PHOTODISSOCIATION OF ADSORBED MO(CO)6 INDUCED BY DIRECT PHOTOEXCITATION AND HOT-ELECTRON ATTACHMENT .2. PHYSICAL-MECHANISMS

Photodissociation of Mo(CO)6 adsorbed on potassium-free and potassium-preadsorbed Cu(111) and Si(111) 7 x 7 at 85 K has been studied under ultrahigh vacuum conditions. The photodissociation yield has been measured as a function of photon power (0.5-30 mW/cm2), wavelength (250-800 nm), polarization (s and p), and incident angle (20-degrees-70-degrees). Two surface photoreaction mechanisms are considered: (i) direct electronic excitation of the adsorbate and (ii) attachment of photogenerated hot carriers to the adsorbate. The photodissociation spectra obtained on K-free Cu(111) and Si(111) 7 x 7 exhibit the same resonant structure as the absorption spectrum of Mo(CO)6. Photodissociation of Mo(CO)6 on K-free surfaces is thus determined to be dominated by direct electronic excitation of the adsorbate, which proceeds via a single-photon process. A new photodissociation channel is opened on K-preadsorbed surfaces. The photoyield increases substantially in the UV and extends to the visible and near IR. By studying the wavelength and polarization dependences of the photoyield, it is firmly established that the new photodissociation channel is due to interaction of photogenerated hot carriers with the adsorbate.
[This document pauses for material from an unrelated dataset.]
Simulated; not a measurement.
{"material": "Fm-3m ZrB₁₂(110) on Fd-3m La₂Zr₂O₇(110)", "family": "metals on semiconductors and insulators", "design": {"substrate": "La2Zr2O7", "film": "ZrB12", "fit": 1}, "method": "One abrupt interface between two stoichiometric slabs in vacuum, at 0 K, with the film strained to the substrate. Indices are on the axes of each space group's standard setting. Each crystal was relaxed beforehand in r²SCAN+rVV10 in VASP. The learned potential PET-MAD ranked its faces and endings, and with D3 chose the arrangement, and but for magnetic metals and some other magnets set the film's thinning and inner displacements and each slab's far face, which DFT holds as they are. r²SCAN+rVV10 in our DFT code (PAW, 480 eV, dipole correction) relaxed up to 6 Å on each side of the interface, and the same atoms of each slab alone, for up to three pairs of endings. The values are those of the pair with the highest work of separation less the cost of its two cuts, which is the potential's less what the bare slabs gain in DFT. Band edges are those of the unstrained bulk crystals in HSE06, plus any spin–orbit shift from r²SCAN in VASP, lined up by the atoms' potentials in each slab's middle, and followed to the interface along any field there.", "check_against_measurements": {"summary": "The barriers were compared with published measurements on 249 pairs, whatever face was measured and with a pair's two barriers related by its measured gap, and were 0.45 eV off for electrons and 0.53 for holes (root mean square), with the largest misses on wide gaps. Their differences between two substrates under one metal beat predicting none, though for electrons only narrowly without the gaps of over 5 eV, but those between two metals on one substrate didn't: they were 0.44 eV off against 0.38, though 70% of those measured at 0.2 eV or more had the right sign. The works were compared with those of 62 pairs, mostly from liquid drops on ceramics or glass and then raised by 28% (the median by which the solid metals' calculated surface energies exceed their liquids' measured surface tensions), and were 0.76 J/m² too high on average, most of all on nitrides, SiC and diamond, and their differences were worse than predicting none (1.04 against 0.54 J/m²). The dipole is unchecked. Where two metals' barriers were calculated to differ by 0.65 eV or more, the measured difference was typically a third of that, so a ranking of metals is the calculation's, and may not hold in real contacts. The 25 electron barriers that were calculated at 0.6 eV or less, with 1.5 eV or more for holes, were 0.5 eV too low on average. About a fifth of the library was added after this comparison: most of its magnets, ordered alloys and semimetals, every crystal of over 24 atoms, and those with Pr, Nd or a noble gas. Eleven electron barriers with those metals, seven of them Cr's, were then 0.77 eV off, or 0.43 without Cr on BN, which was 2.2 eV too low. Three more were stopped unfinished.", "properties": {"electron barrier": {"bar": "missed, with an error in a change of substrate of 0.63 eV, against a bar of 0.40 and 1.31 for predicting no change", "least_change_taken_as_resolved": "0.65 eV"}, "hole barrier": {"bar": "missed, with an error in a change of substrate of 0.80 eV, against a bar of 0.40 and 1.71 for predicting no change", "least_change_taken_as_resolved": "0.8 eV"}}, "failed": {"a barrier's change between two metals on one substrate": "an error of 0.44 eV, against a bar of 0.40 and 0.38 for predicting no change", "work of separation": "an error in a change of 1.04 J/m², against a bar of 0.45 and 0.54 for predicting no change"}}, "known_limit": "Against measurements of liquid metals on crystals with a gap, this method's works of separation did worse than predicting no change. They are those of ideal, clean faces, and can be many times the measured ones, above all on diamond, SiC and nitrides. Our DFT code often warns that a k-mesh, which is shifted off Γ, lacks the crystal's symmetry. For 107 bulk crystals with that warning, the HSE06 gaps were within 0.1 eV of VASP's. Its effect on the slabs is untested.", "warnings": ["Nothing tests how far the two crystals would react in time, or whether this interface could be grown. Other faces, endings or oxygen contents can give very different values."], "caution": "Some of these results are doubtful; see the notes after them.", "substrate": {"formula": "La2Zr2O7", "space_group": "Fd-3m", "lattice_lengths_A": [10.784, 10.784, 10.784], "face": "(110)", "cells_in_the_ending": 1, "outer_planes_before_relaxing": "O₂, LaZr at 0.3 Å, O₂ at 0.7 Å, La₂Zr₂O₆ at 2.2 Å (the cut goes through a plane of O₄, and leaves it partly filled, with O₂)", "on_the_relaxed_bare_face": "each element's outermost atom lies at a depth of 0.0 Å for O, 0.2 Å for La and 0.3 Å for Zr", "hse06_gap_eV": 5.55, "r2scan_rvv10_gap_without_spin_orbit_coupling_eV": 4.49, "spin_orbit_coupling_included": true, "bare_ionisation_energy_eV": 6.64, "bare_electron_affinity_eV": 1.1}, "film": {"formula": "ZrB12", "space_group": "Fm-3m", "lattice_lengths_A": [7.388, 7.388, 7.388], "face": "(110)", "cells_in_the_ending": 1, "outer_planes_before_relaxing": "ZrB₂, B₅ at 0.9 Å, B₅ at 1.7 Å, ZrB₂ at 2.6 Å", "on_the_relaxed_bare_face": "each element's outermost atom lies at a depth of 0.0 Å for Zr and 0.0 Å for B", "note": "The lattice lengths are the unstrained crystal's, and the bare levels the strained film's.", "bare_work_function_eV": 4.5}, "fit": "2 cells of ZrB₁₂(110) on 1 of La₂Zr₂O₇(110), with [001] along [1-10], in 82.2 Å² and 214 atoms; the film is strained by +3.2% and +3.2% in the plane and −0.6% along its normal", "values": {"electron_barrier_eV": 2.19, "hole_barrier_eV": 3.36, "work_of_separation_J_per_m2": 1.67, "shortest_distance_across_A": 1.37, "interface_dipole_eV": 1.21}, "standard_errors": {}, "definitions": {"electron_barrier_eV": "The substrate's conduction edge less the Fermi level.", "hole_barrier_eV": "The Fermi level less the substrate's valence edge.", "work_of_separation_J_per_m2": "The energy to part the interface into two relaxed slabs, with the film still strained.", "shortest_distance_across_A": "The shortest distance between an atom of the substrate and one of the film.", "interface_dipole_eV": "How far joining raises the film's levels against the substrate's, from where a common vacuum level puts them."}, "search": ["the learned potential PET-MAD, with D3's dispersion, relaxed 30 placings of 3 pairs of endings, and has a work of separation of 1.73 J/m² for this one", "La₂Zr₂O₇ ends, before relaxing and in one cell of its face, in O₂, LaZr at 0.3 Å, O₂ at 0.7 Å, La₂Zr₂O₆ at 2.2 Å (the cut goes through a plane of O₄, and leaves it partly filled, with O₂)", "ZrB₁₂ ends, before relaxing and in one cell of its face, in ZrB₂, B₅ at 0.9 Å, B₅ at 1.7 Å, ZrB₂ at 2.6 Å"], "other_endings": ["in the same DFT with ZrB₁₂ ending in B₅, B₅ at 0.9 Å, ZrB₂ at 1.8 Å, B₅ at 2.6 Å, which ranks 0.17 J/m² behind: electron barrier 1.89 eV, hole barrier 3.66 eV, dipole +2.02 eV and work of separation 1.42 J/m², with a bare work function of 5.01 eV for ZrB₁₂ and B–O nearest across (its joined cell's furthest atom, of Zr, moved 0.98 Å)", "in the same DFT with ZrB₁₂ ending in B₅, ZrB₂ at 0.9 Å, B₅ at 1.8 Å, B₅ at 2.6 Å, which ranks 0.50 J/m² behind: electron barrier 1.46 eV, hole barrier 4.09 eV, dipole +2.60 eV and work of separation 1.50 J/m², with a bare work function of 5.16 eV for ZrB₁₂ and B–O nearest across (its joined cell's furthest atom, of B, moved 1.82 Å; less sure, for a rearranged joined cell and a rearranged bare slab)"], "bonding": "shortest distance across 1.37 Å (B–O, the film's atom first); contacts within 1.17 times their covalent radii and 0.7 Å of both atoms' shortest: B–O 2.4 per nm² at 1.37–1.38 Å, Zr–O 2.4 per nm² at 2.09–2.13 Å, B–Zr 3.6 per nm² at 2.66–2.88 Å, B–La 7.3 per nm² at 2.84–3.35 Å", "structure": {"cell_A": [[7.625, 0.0, 0.0], [0.0, 10.784, 0.0], [0.0, 0.0, 43.2]], "symbols": "O O La Zr O O La La Zr Zr O O O O O O O O O O La La Zr Zr O O O O La La Zr Zr O O O O O O O O O O La La Zr Zr O O O O La La Zr Zr O O O O O O O O O O La La Zr Zr O O O O La La Zr Zr O O O O O O O O O O La La Zr Zr O O O O La La Zr Zr O O O O O O O O La Zr O O B B B B B B B B B B Zr B B B B B B B B B B B B Zr B B B B B B B B B B B B Zr B B B B B B B B B B B B Zr B B B B B B B B B B B B Zr B B B B B B B B B B B B Zr B B B B B B B B B B B B Zr B B B B B B B B B B B B Zr B B", "substrate_atoms": 110, "positions_from_the_learned_potential_A": [[5.93, 8.13, 6.71], [1.7, 8.14, 6.71], [3.81, 9.62, 6.93], [7.62, 9.26, 7.03], [1.49, 0.01, 7.26], [6.13, 0.01, 7.26], [1.93, 6.74, 8.71], [5.7, 6.74, 8.71], [1.81, 1.2, 8.87], [5.82, 1.2, 8.87], [3.81, 8.34, 8.74], [0.0, 5.55, 8.86], [0.0, 2.13, 8.8], [3.81, 0.68, 8.58], [0.0, 8.57, 8.86], [3.81, 5.23, 8.79], [1.6, 10.75, 10.4], [2.25, 2.71, 10.25], [5.37, 2.71, 10.25], [6.03, 10.75, 10.4], [7.62, 4.05, 10.55], [3.81, 9.31, 10.79], [7.62, 9.36, 10.78], [3.81, 4.12, 10.56], [6.03, 8.11, 11.03], [5.38, 5.39, 11.07], [2.24, 5.39, 11.06], [1.6, 8.11, 11.04], [5.72, 1.35, 12.6], [1.91, 1.35, 12.6], [5.72, 6.74, 12.6], [1.91, 6.74, 12.6], [0.0, 2.7, 12.6], [3.81, 0.0, 12.6], [3.81, 7.63, 12.6], [0.0, 5.85, 12.6], [3.81, 3.16, 12.6], [0.0, 10.32, 12.6], [5.39, 5.39, 14.18], [6.05, 8.09, 14.18], [1.58, 8.09, 14.18], [2.23, 5.39, 14.18], [3.81, 9.44, 14.5], [0.0, 4.04, 14.5], [3.81, 4.04, 14.5], [0.0, 9.44, 14.5], [2.23, 2.7, 14.83], [1.58, 0.0, 14.83], [6.05, 0.0, 14.83], [5.39, 2.7, 14.83], [1.91, 6.74, 16.41], [5.72, 6.74, 16.41], [1.91, 1.35, 16.41], [5.72, 1.35, 16.41], [3.81, 8.09, 16.41], [0.0, 5.39, 16.41], [0.0, 2.23, 16.41], [3.81, 0.46, 16.41], [0.0, 8.55, 16.41], [3.81, 4.93, 16.41], [1.58, 0.0, 17.99], [2.23, 2.7, 17.99], [5.39, 2.7, 17.99], [6.05, 0.0, 17.99], [0.0, 4.04, 18.32], [3.81, 9.44, 18.32], [0.0, 9.44, 18.32], [3.81, 4.04, 18.32], [6.05, 8.09, 18.64], [5.39, 5.39, 18.64], [2.23, 5.39, 18.64], [1.58, 8.09, 18.64], [5.72, 1.35, 20.22], [1.91, 1.35, 20.22], [5.72, 6.74, 20.22], [1.91, 6.74, 20.22], [0.0, 2.7, 20.22], [3.81, 0.0, 20.22], [3.81, 7.63, 20.22], [0.0, 5.85, 20.22], [3.81, 3.16, 20.22], [0.0, 10.32, 20.22], [5.39, 5.35, 21.78], [6.12, 8.0, 21.95], [1.46, 8.12, 21.74], [2.29, 5.29, 21.66], [3.73, 9.27, 22.12], [0.12, 4.14, 22.21], [3.82, 4.04, 22.18], [7.6, 9.45, 22.07], [2.27, 2.63, 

["O", 0.4496, 0.9627, 0.5811], ["O", 0.9263, 0.2776, 0.8699], ["Mg", 0.4461, 0.1004, 0.676], ["Ti", 0.1001, 0.105, 0.922], ["O", 0.0382, 0.2112, 0.9614], ["O", 0.4072, 0.9093, 0.6932], ["Ti", 0.708, 0.504, 0.6142], ["O", 0.7995, 0.6127, 0.6505], ["O", 0.7792, 0.9708, 0.631], ["Ti", 0.8941, 0.1361, 0.8425], ["Ti", 0.619, 0.4435, 0.8144], ["O", 0.0082, 0.4672, 0.4977], ["O", 0.8882, 0.4364, 0.7207], ["Ti", 0.8303, 0.7978, 0.7532], ["Mg", 0.2352, 0.6884, 0.5743], ["O", 0.0329, 0.7462, 0.9495], ["Ti", 0.8463, 0.6601, 0.839], ["O", 0.9579, 0.8157, 0.6474]]}, "definitions": "The barrier for holes is the channel's valence edge less the insulator's, and that for electrons is the insulator's conduction edge less the channel's. By our own rule, the glass's valence edge passes over one filled level for every 20 anions, which in oxides usually puts it 0.2 to 0.7 eV under the highest, and with nitrogen can put it further. Its conduction edge passes over up to as many empty levels that are spread over fewer than ten atoms.", "run_times": ["r²SCAN and HSE06 on the channel's crystal in our DFT code (8 atoms): 26 s on 16 vCPUs (Intel Xeon).", "melt, quench and vibrations of the glass with PET-MAD, 6 runs (115 atoms): 2,374 to 3,459 s each on 4 vCPUs (AMD EPYC).", "r²SCAN relaxation of the glass in our DFT code, 6 runs (115 atoms): 113 to 442 s each on 16 vCPUs (AMD EPYC, Intel Xeon).", "levels of the glass in our DFT code, once with HSE06 and twice with dielectric-dependent PBE0, 6 runs (115 atoms): 313 to 863 s each on 16 vCPUs (AMD EPYC, Intel Xeon).", "melt and quench of the insulator on the channel with PET-MAD, 10 runs (229 atoms): 734 to 1,355 s each on 16 vCPUs (AMD EPYC, Intel Xeon).", "r²SCAN relaxation of the stack in our DFT code, 10 runs (229 atoms): 130 to 315 s each on 16 vCPUs (AMD EPYC, Intel Xeon)."]}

The photogenerated hot electrons tunnel through the potential barrier between the adsorbed Mo(CO)6 and substrate and attach to the Mo(CO)6 molecules. This mechanism is energetically possible in the presence of K due to a substantial up-shift in the Fermi level associated with the decrease in the work function. The negative ions formed by electron attachment are unstable and undergo dissociation.